P. DAVID HORNIK: THE RIGHT WEAKENED IN ISRAEL- BUT STILL STANDING

P. DAVID HORNIK: THE RIGHT WEAKENED IN ISRAEL- BUT STILL STANDING

http://frontpagemag.com/2013/davidhornik/right-weakened-in-israel-but-still-standing/print/

According to the first exit-poll results for Israel’s elections Tuesday night, Binyamin Netanyahu will almost certainly continue as prime minister. But it may well be with a considerably more patchwork, wobbly coalition than almost all surveys leading up to the elections had projected.

Netanyahu’s own Likud Beiteinu Party—a merger of his original party, Likud, and the Yisrael Beiteinu faction—had plummeted to 31 seats (out of a Knesset of 120). Plummeted, because in the outgoing Knesset the two parties had a total of 42 seats between them. The merger had been celebrated by some as a brilliant move, denounced by others as a blunder of epic proportions. The denouncers won that round.

Also on the right side of the political spectrum, the Habayit Hayehudi faction of the much-celebrated Naftali Bennett—the young, “hip,” nationalist-religious, hi-tech wunderkind whom the world media decided to turn into a Big Story—was showing a disappointing 12 mandates from the Israeli public. But with three other right-wing parties (two of them ultra-religious) totaling 19 seats between them, it still meant the right had a majority of 62.

Which (to repeat, out of a Knesset of 120) is not as slim as it sounds—since the 58 on the other side of the spectrum include 8 seats or so for Arab parties that take an oppositional stance toward Israel as a country and have never been part of any governing coalition.

In other words, among the predominantly Jewish voters, the right wing had won by perhaps 62-50—a considerable margin, yet much less than expected.

And the “shocker,” the huge success story that enabled the left’s relatively strong showing, was the Yesh Atid (There Is a Future) faction of Yair Lapid, a media personality—considered charismatic—without an iota of governmental or managerial experience in any field. Lapid, however, projected a message as champion of the “middle class” that clearly caught on with part of the public, coming in second with 18-19 seats.

A couple of things should be noted about Lapid, whose designation as “left” is arguably more schematic than substantive. First, he sometimes assumes relatively hawkish tonalities and is considered the most hawkish of the party leaders on his side of the map. Second, his main theme—“burden-sharing,” that is, the need to put an end to the refusal of large numbers of Israel’s ultra-religious Jews to serve in the military and engage in productive work—is a consensus message that crosses the right-left divide and is endorsed by almost all of the army-serving public.

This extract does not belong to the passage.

Machine-learning estimates for materials that may not exist (not calculations)

When LiTaNb2 (Cmme, No. 67) is calculated with ML-r2SCAN, the formation energy is 0.13 eV atom⁻¹. When In2W2O9 (Pbcn, No. 60) is calculated with ML-r2SCAN, the CBM effective mass is 2.25 mₑ. We ran ML-HSE06 + SOC on the In0.3125Al0.6875As/In0.25Al0.75As0.875P0.125 interface, (001) orientation, at the in-plane lattice constant of GaAs0.875P0.125 (remark: this method failed a lab check) and found that its band offset CBM(second layer) − CBM(first layer) is -0.06 eV. When F vacancy in Rb2PbCl4F2 (C2/m) (in the growth that favours it most) is calculated with ML-r²SCAN with HSE06 band edges (remark: further charges may be stable), the defect formation energy E^f for a mid-gap Fermi level is 0.38 eV. When Rb2Zn2ThTeS4 (Cmcm, No. 63) is calculated with ML-r2SCAN, the high-frequency dielectric constant ε_∞ (r2SCAN) is 4.75. When the (0001) surface of KBaGaC6 (P-3m1, No. 164) is calculated with ML-r²SCAN+rVV10, the work function is 2.36 eV. We ran ML-r²SCAN+rVV10 on the (-112) surface of AuTe4S2Br2 (P-1) and found that its work function is 5.27 eV. When Y2ScZrP4 (P4mm, No. 99) is calculated with ML-r2SCAN, the electron-phonon resistivity at 300 K is 18.6 μΩ·cm. When F-43m BP(110) on I4/mmm Ba2ZrS4(110) is calculated with ML-r²SCAN+rVV10 (remark: this method failed a lab check), the work of separation is 0.90 J/m2. When CaYAgGe (F-43m) is calculated with ML-r2SCAN, the predicted band gap is 0.00 eV. When Ca2MgZnAs2Cl2 (P2_1/m, No. 11) is calculated with ML-HSE06, the predicted band gap is 2.07 eV. When a VNi2Ga contact to In2AsP (110) is calculated with ML-r²SCAN with HSE06 band edges (remark: this method failed a lab check), the φ_Bn is -0.20 eV. We ran ML-r²SCAN with HSE06 band edges on La on Ba's site in BaGaSnH (P3m1) (remark: further charges may be stable) and found that its E(+1/0) - E_VBM is 0.81 eV. We ran ML-r2SCAN on amorphous 49GeO2·35SrO·16TiO2 (remark: a learned potential made the glass) and found that its low-frequency dielectric constant is 11.3. We ran ML-r2SCAN on Lu2PdO4 (P21/c) and found that its electronic part of the relative permittivity (ε_el) is 5.56. When cubic SiC2N4 (110)/Te2PtO6 (101) (P4_2/mnm) is calculated with ML-r²SCAN+rVV10 with HSE06 band edges, the band offset VBM(film) − VBM(substrate) is -0.84 eV. We ran ML-r²SCAN+rVV10 on monolayer GeS/Zn (10-10) and found that its work of adhesion W_adh for rigid separation is 0.52 J/m2. When Ac3AsS3 (R3c) is calculated with ML-r2SCAN, the predicted band gap is 1.54 eV. We ran ML-r²SCAN+rVV10 on CsFr5Cl6 (C2/m) and found that its CBM effective mass is 0.37 mₑ. When a neutral Ru vacancy defect in Zr4RuRh3 (I4/mmm, No. 139) (Ru-rich limit) is calculated with ML-r2SCAN, the ΔE_f is 1.37 eV. We ran ML-r²SCAN+rVV10 on C20H30Br2O2P2Pt (P-1, No. 2) and found that its CBM effective mass is 6.9 mₑ. We ran ML-r²SCAN with HSE06's shift on amorphous Si0.68Ti0.32O0.878N0.748 (remark: a learned potential made the glass; this method failed a lab check) and found that its predicted Tauc bandgap E_g is 3.44 eV. When monolayer GaTe/HfTe2 is calculated with ML-r²SCAN+rVV10, the work of adhesion W_adh for rigid separation is 0.23 J/m2. When In on Cd's site in CuCdGaS3 (Cm) is calculated with ML-r²SCAN with HSE06 band edges (remark: further charges may be stable), the E(+1/0) - E_VBM is 1.37 eV. When Sr4RhPd3 (Pmm2, No. 25) is calculated with ML-r2SCAN, the plasma frequency ω_p is 2.43 eV. We ran ML-r2SCAN on the (1 0 1) surface of LiRuP (P4/nmm, No. 129) and found that its E_surf is 1.17 J/m2. We ran ML-r2SCAN on Li6Gd(BO3)3 (P21/c) (at 300 K) and found that its isotopically pure κ_ph is 2.43 W m⁻¹ K⁻¹. When Mg4Ni12SeS3O12 (C2/c, No. 15) is calculated with ML-HSE06, the electronic part of the relative permittivity (ε_el) is 5.44. When Bi3ScSi6O18 (P3, No. 143) is calculated with ML-r2SCAN, the CBM effective mass is 1.23 mₑ. When CdZn2Se3 (Cc) is calculated with ML-r²SCAN+rVV10 (remark: without LO-TO splitting), the ω_max(Γ) is 225 cm^-1. We ran ML-PBEsol on Ta2VSe2S4 (R3m) and found that its electron-phonon resistivity at 300 K is 154 μΩ·cm. When CeVO4Cl (C2/m, No. 12) is calculated with ML-r²SCAN+U+rVV10, the predicted band gap is 1.37 eV.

Lapid’s party, in other words, is a clear candidate to join Netanyahu’s coalition. Netanyahu, for his part, would much prefer it that way—rather than the narrow right/religious coalition that would be unable to make progress on the burden-sharing issue.

The conundrum for Netanyahu, of course, is—in what commentators are already calling the “hell negotiations” that face him—somehow finding a balance between Lapid’s demands of the ultra-religious on the one side, and the ultra-religious themselves on the other.

Among the less likely, but not impossible, scenarios:

● A coalition only between Netanyahu’s, Bennett’s, and Lapid’s parties, without the ultra-religious ones. This combination of the secular right, the nationalist-religious right, and the moderate left would be narrow but possibly effective.

● A much wider, “unity” coalition including not only Lapid’s but also other left-of-center parties along with at least some of the right-wing ones—in theory desirable at a time when Israel faces multiple economic, diplomatic, and security challenges, above all Iran’s impending nuclearization. The success of such a large coalition would probably depend mainly on the left’s ability—always questionable—to overcome its “peacemaking,” Mahmoud Abbas-centered delusions.

● A successful luring by the left-of-center of one of the ultra-religious parties (it would be the Shas Party, known for its cynicism) to its side, creating a narrow majority and toppling Netanyahu. Considering that the leaders of the left-wing parties are mostly inexperienced, prone to delusion, and eager to comply with U.S. and European diplomatic pressures stemming from no-less-delusive and often cynical motives, this is a dark scenario, fortunately only at the borders of the possible.

To sum up, the Israeli public has not done justice to Binyamin Netanyahu, whose overall record these past four years on the security, diplomatic, and economic fronts is solid and commendable; while falling for the somewhat facile appeal of the untested Yair Lapid. At a time when the defense and foreign policy lineup in Barack Obama’s Washington looks increasingly inimical to Israel, this is lamentable but probably not irremediable.